Not words, not writing, but action is Neila’s turning point.

Neila decides to take 300 exiles, the most that will fit on the ferry, back with her and let them escape, swim through the shallows, before the ferry docks. She gives the ferry to a handful of resistors who remain aboard in order to help the remaining Islanders escape.

But her action is ineffective and awkward. They exiles don’t trust her, and we don’t know if they follow through on the full plan. Neila observes, “I was forcing this rescue on these miserable wretches and risking everything.” Barm, the resistor and writer Neila interviewed in Part II, is now on the Island. Neila appeals to him: “’They won’t let me rescue them.” He replies, “Why should they give you that glory?”

Everything changes for Neila after the Island trip, but not because she has helped the resistors. This action seems to go unnoticed, as least for now. It is not this boat ride to the Island that brings change, but the frivolous one from Part II.

More about writing:
I believe my mother includes her own writing process in the narrative. The chapter begins: “It is difficult to start again. I have forgotten the mood, the reasons I am doing this.

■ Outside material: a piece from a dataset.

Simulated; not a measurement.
{"material": "amorphous Y₀.₈Zr₀.₂O₁.₆ on Si", "family": "amorphous insulators on silicon, germanium and other cubic channels", "design": {"channel": "Si", "host": "Y", "guest": "Zr", "share": 0.2, "nitrogen": 0}, "what": "one cell of amorphous Y₀.₈Zr₀.₂O₁.₆", "formula": "Y32Zr8O64", "method": "Quenched from the melt with the learned potential PET-MAD, which also gave the vibrations, and relaxed with its cell in r²SCAN (our DFT code). The gap with vibrations is from one snapshot, so its difference from the gap at rest is noisy. A gap is at Γ. It passes over one filled level for every 20 anions, and up to as many empty ones that are spread over fewer than ten atoms. The optical permittivity is from r²SCAN in VASP.", "check_against_measurements": {"summary": "This method failed its check, against internal photoemission from one group on 12 channels and photoemission from seven groups on silicon. Between channels, a change in the insulator's conduction edge over the channel's valence edge was 0.68 eV off (root mean square), where 0.5 was allowed and predicting no change gives 0.70. A change of insulator was 0.69 eV off for electrons, against 0.64, and 0.87 for holes, against 0.92. Without silica, both were about twice as far off as predicting no change. Against internal photoemission, the conduction edges of insulators other than silica lay 0.5 eV too low on silicon, on average, and 0.5 eV too high on germanium. Barriers for holes were 0.7 eV too high on average, and Al₂O₃'s and HfO₂'s on silicon 0.9 to 2.3 eV too high. Nine of the alloy channels weren't compared, SiGe among them. The channel's gap, which the barrier for electrons subtracts, is unchecked, as are the density, the permittivity and the bonds.", "properties": {}}, "caveats": ["By our own rule, a cell is partly crystallised if its cations' strongest Bragg peak is over half a perfect crystal's. Glassy ones have 0.15 to 0.4 of it, and some lie between.", "The hybrid's gaps of these glasses can miss those of real films by about 2 eV either way. Silica's is 9.9 eV against a measured 8.9 (Afanas'ev and Stesmans, 2000)."], "quench_ps": 13.8, "partly_crystallised": false, "density_g_cm3": 4.992, "optical_permittivity_zz": 3.889, "gap_ev": {"r2scan": 4.195, "hse06": 5.208, "dielectric_dependent_pbe0": 6.013, "dielectric_dependent_pbe0_with_vibrations": 5.422}, "cations": {"Y": {"anions_around": 6.281, "median_bond_angstrom": 2.279}, "Zr": {"anions_around": 5.75, "median_bond_angstrom": 2.1}}, "largest_force_left_ev_angstrom": 0.092, "structure_from_learned_potential": {"lattice_angstrom": [[11.597, 0.0, 0.0], [0.0, 11.597, 0.0], [0.0, 0.0, 11.597]], "sites_fractional": [["O", 0.3407, 0.8243, 0.9756], ["Y", 0.6207, 0.5173, 0.4748], ["Y", 0.3186, 0.7667, 0.414], ["Y", 0.8744, 0.6008, 0.5745], ["O", 0.7319, 0.1497, 0.5745], ["O", 0.956, 0.2516, 0.641], ["O", 0.6874, 0.6162, 0.6344], ["Y", 0.0865, 0.9302, 0.3254], ["Y", 0.0426, 0.7086, 0.1348], ["Zr", 0.4557, 0.7407, 0.88], ["O", 0.3682, 0.5904, 0.8609], ["O", 0.5212, 0.3687, 0.7937], ["Y", 0.2878, 0.1919, 0.3641], ["Y", 0.8382, 0.3109, 0.4921], ["O", 0.8954, 0.6885, 0.2607], ["O", 0.5548, 0.124, 0.8969], ["O", 0.0138, 0.9973, 0.8668], ["O", 0.4009, 0.5358, 0.1095], ["Y", 0.9636, 0.6334, 0.8727], ["O", 0.2236, 0.0398, 0.0137], ["Y", 0.4845, 0.4581, 0.9597], ["Y", 0.6844, 0.1206, 0.7605], ["O", 0.5803, 0.8277, 0.9699], ["O", 0.5091, 0.1324, 0.6574], ["O", 0.9004, 0.1477, 0.4168], ["Zr", 0.5711, 0.2317, 0.5196], ["O", 0.3826, 0.294, 0.2363], ["Zr", 0.1012, 0.7878, 0.5944], ["O", 0.773, 0.2899, 0.8222], ["Y", 0.4183, 0.2106, 0.8107], ["O", 0.8003, 0.4972, 0.4184], ["O", 0.1903, 0.8945, 0.4898], ["Y", 0.8746, 0.896, 0.7675], ["O", 0.9885, 0.7168, 0.4807], ["O", 0.1246, 0.2793, 0.7741], ["O", 0.3189, 0.3302, 0.9271], ["O", 0.1032, 0.7211, 0.9561], ["Y", 0.7191, 0.7112, 0.0074], ["O", 0.7762, 0.0243, 0.8987], ["O", 0.8994, 0.9243, 0.3623], ["O", 0.9644, 0.2738, 0.9548], ["Zr", 0.9507, 0.341, 0.7963], ["Y", 0.7741, 0.2607, 0.0197], ["O", 0.4515, 0.8862, 0.4993], ["Zr", 0.8284, 0.0123, 0.5087], ["O", 0.9658, 0.7335, 0.7092], ["Y", 0.1632, 0.207, 0.9689], ["O", 0.1883, 0.162, 0.5325], ["O", 0.2002, 0.8699, 0.7184], ["Y", 0.6106, 0.006, 0.0308], ["O", 0.667, 0.161, 0.1386], ["O", 0.768, 0.9157, 0.1382], ["Y", 0.5121, 0.9757, 0.3416], ["O", 0.6285, 0.3841, 0.0568], ["O", 0.6944, 0.9809, 0.3781], ["O", 0.8653, 0.7997, 0.9298], ["O", 0.2635, 0.4431, 0.6421], ["O", 0.4583, 0.1387, 0.4196], ["O", 0.2075, 0.6553, 0.5343], ["Y", 0.7789, 0.5254, 0.2299], ["O", 0.8745, 0.4977, 0.7482], ["O", 0.1562, 0.7616, 0.2872], ["O", 0.7317, 0.9236, 0.6448], ["O", 0.9012, 0.1165, 0.1077], ["O", 0.1528, 0.313, 0.1189], ["Y", 0.5653, 0.3065, 0.2213], ["Y", 0.4894, 0.6374, 0.2305], ["Y", 0.2696, 0.4381, 0.205], ["Y", 0.1751, 0.8897, 0.9034], ["O", 0.0601, 0.4715, 0.89], ["O", 0.3213, 0.5817, 0.3369], ["Y", 0.7958, 0.1094, 0.2619], ["Zr", 0.7779, 0.8089, 0.2946], ["O", 0.471, 0.3825, 0.4909], ["Y", 0.2367, 0.4642, 0.8242], ["O", 0.6893, 0.7371, 0.4238], ["Y", 0.3216, 0.9375, 0.1359], ["O", 0.2212, 0.3916, 0.408], ["O", 0.479, 0.0199, 0.1613], ["O", 0.6716, 0.6905, 0.1853], ["Y", 0.127, 0.3362, 0.5692], ["Zr", 0.3439, 0.5016, 0.4989], ["O", 0.882, 0.5811, 0.0435], ["Y", 0.0026, 0.4161, 0.0826], ["O", 0.8483, 0.3587, 0.172], ["O", 0.9999, 0.4639, 0.5147], ["O", 0.275, 0.0857, 0.7692], ["O", 0.4234, 0.8141, 0.2651], ["O", 0.9712, 0.965, 0.61], ["O", 0.4649, 0.6345, 0.5061], ["Y", 0.3591, 0.9643, 0.648], ["O", 0.6795, 0.3715, 0.5878], ["O", 0.6052, 0.6025, 0.8967], ["O", 0.4667, 0.8276, 0.7314], ["Y", 0.6785, 0.4607, 0.7583], ["Y", 0.1007, 0.095, 0.6873], ["Y", 0.5941, 0.7817, 0.5851], ["O", 0.0934, 0.5343, 0.2035], ["O", 0.6762, 0.2512, 0.3734], ["O", 0.5951, 0.4893, 0.288], ["Zr", 0.9092, 0.9709, 0.0269], ["O", 0.0331, 0.8997, 0.1277], ["O", 0.2407, 0.03, 0.284], ["Y", 0.0903, 0.587, 0.3866]]}, "structure_after_r2scan": {"lattice_angstrom": [[11.712, -1.041, -0.04], [-1.041, 11.261, -0.208], [-0.04, -0.208, 11.699]], "sites_fractional": [["O", 0.362, 0.875, 0.9793], ["Y", 0.6105, 0.5216, 0.4595], ["Y", 0.3139, 0.762, 0.3875], ["Y", 0.8823, 0.5918, 0.5928], ["O", 0.7017, 0.1404, 0.5454], ["O", 0.9616, 0.2288, 0.6564], ["O", 0.7434, 0.6806, 0.6481], ["Y", 0.1062, 0.9585, 0.405], ["Y", 0.0527, 0.73, 0.1505], ["Zr", 0.4198, 0.7708, 0.859], ["O", 0.3711, 0.59, 0.8631], ["O", 0.5509, 0.3324, 0.8563], ["Y", 0.3015, 0.2113, 0.3872], ["Y", 0.7978, 0.3192, 0.4535], ["O", 0.9012, 0.6889, 0.2704], ["O", 0.5691, 0.0956, 0.9132], ["O", 0.0453, 0.0044, 0.8746], ["O", 0.4147, 0.5502, 0.119], ["Y", 0.9709, 0.639, 0.885], ["O", 0.2715, 0.0704, 0.0072], ["Y", 0.4796, 0.4704, 0.967], ["Y", 0.6683, 0.0677, 0.7377], ["O", 0.5637, 0.809, 0.9567], ["O", 0.5025, 0.1369, 0.6841], ["O", 0.9099, 0.1854, 0.4071], ["Zr", 0.5469, 0.229, 0.5378], ["O", 0.3669, 0.2981, 0.2312], ["Zr", 0.15, 0.7424, 0.6155], ["O", 0.7534, 0.2634, 0.7814], ["Y", 0.4114, 0.1718, 0.8579], ["O", 0.7955, 0.517, 0.4125], ["O", 0.2211, 0.8806, 0.5232], ["Y", 0.8587, 0.8579, 0.7218], ["O", 0.0249, 0.695, 0.4919], ["O", 0.0916, 0.2568, 0.8381], ["O", 0.3243, 0.3204, 0.9162], ["O", 0.1089, 0.7601, 0.9776], ["Y", 0.7074, 0.7272, 0.9842], ["O", 0.8002, 0.9999, 0.8486], ["O", 0.9207, 0.9283, 0.3764], ["O", 0.8832, 0.3037, 0.9666], ["Zr", 0.9313, 0.3285, 0.8022], ["Y", 0.6939, 0.2656, 0.9666], ["O", 0.4618, 0.8671, 0.4905], ["Zr", 0.8351, 0.0294, 0.4899], ["O", 0.0036, 0.7299, 0.7154], ["Y", 0.1469, 0.1916, 0.0021], ["O", 0.1556, 0.1376, 0.5132], ["O", 0.2704, 0.8046, 0.7482], ["Y", 0.5785, 0.9847, 0.0572], ["O", 0.6878, 0.1651, 0.1246], ["O", 0.7546, 0.9308, 0.0947], ["Y", 0.5447, 0.9963, 0.3574], ["O", 0.6314, 0.3997, 0.0774], ["O", 0.7321, 0.988, 0.3303], ["O", 0.8671, 0.7925, 0.9013], ["O", 0.2204, 0.4055, 0.6401], ["O", 0.4247, 0.0959, 0.4631], ["O", 0.2426, 0.6353, 0.5384], ["Y", 0.7603, 0.5247, 0.2041], ["O", 0.8698, 0.4905, 0.7563], ["O", 0.1868, 0.8273, 0.2739], ["O", 0.7314, 0.9295, 0.6111], ["O", 0.968, 0.1225, 0.0834], ["O", 0.154, 0.3563, 0.0932], ["Y", 0.5441, 0.2827, 0.2136], ["Y", 0.5211, 0.6632, 0.2464], ["Y", 0.2751, 0.4515, 0.2198], ["Y", 0.2006, 0.9134, 0.889], ["O", 0.0572, 0.4797, 0.8841], ["O", 0.3728, 0.5869, 0.3624], ["Y", 0.8435, 0.1568, 0.214], ["Zr", 0.8214, 0.8402, 0.2439], ["O", 0.4406, 0.3512, 0.4962], ["Y", 0.2229, 0.4344, 0.8277], ["O", 0.6282, 0.7119, 0.409], ["Y", 0.3062, 0.9674, 0.1631], ["O", 0.2169, 0.3788, 0.4004], ["O", 0.4773, 0.0692, 0.1977], ["O", 0.6964, 0.6971, 0.1667], ["Y", 0.0747, 0.303, 0.5152], ["Zr", 0.3329, 0.4929, 0.5221], ["O", 0.9025, 0.5798, 0.0552], ["Y", 0.9986, 0.4265, 0.0819], ["O", 0.8788, 0.3727, 0.2391], ["O", 0.9652, 0.4381, 0.5109], ["O", 0.2665, 0.0576, 0.7529], ["O", 0.4436, 0.8377, 0.2539], ["O", 0.9631, 0.9772, 0.601], ["O", 0.4842, 0.5833, 0.5888], ["Y", 0.3799, 0.9671, 0.628], ["O", 0.6706, 0.3879, 0.5782], ["O", 0.6333, 0.5749, 0.8857], ["O", 0.5073, 0.875, 0.7299], ["Y", 0.6769, 0.4487, 0.7579], ["Y", 0.0927, 0.1081, 0.7043], ["Y", 0.5866, 0.7705, 0.5819], ["O", 0.1076, 0.5599, 0.2166], ["O", 0.623, 0.2392, 0.373], ["O", 0.5878, 0.4817, 0.283], ["Zr", 0.9039, 0.9728, 0.9851], ["O", 0.951, 0.877, 0.1327], ["O", 0.2093, 0.0657, 0.2808], ["Y", 0.99, 0.5531, 0.3594]]}, "run_times": ["r²SCAN and HSE06 on the channel's crystal in our DFT code (8 atoms): 26 s on 16 vCPUs (Intel Xeon).", "melt, quench and vibrations of the glass with PET-MAD, 6 runs (104 atoms): 812 to 2,100 s each on 4 vCPUs (AMD EPYC, Intel Xeon).", "r²SCAN relaxation of the glass in our DFT code, 6 runs (104 atoms): 89 to 534 s each on 16 vCPUs (AMD EPYC).", "levels of the glass in our DFT code, once with HSE06 and twice with dielectric-dependent PBE0, 6 runs (104 atoms): 220 to 393 s each on 16 vCPUs (AMD EPYC).", "melt and quench of the insulator on the channel with PET-MAD, 10 runs (208 atoms): 430 to 1,037 s each on 16 vCPUs (AMD EPYC, Intel Xeon).", "r²SCAN relaxation of the stack in our DFT code, 10 runs (208 atoms): 125 to 345 s each on 16 vCPUs (Intel Xeon)."]}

But if I do it scene by scene, episode by episode, one step at a time, everything will come together.” It is as if she retained what she wrote to keep herself writing the novel as part of Neila’s story.

And, on the Island, Neila and Barm again discuss writing. Neila tells him, “Someone has to write it down,” meaning the truth of the Island. Barm replies, “Then you write it down. You go home and sit down and write it all down. As for me, I’ve grown beyond paper and pens.” In this exchange, there is ambivalence about writing, a questioning about writing.

And, like a writer, Neila admits the possibility of conflicting versions of stories: "I am always interested in versions of the truth," as my mother was.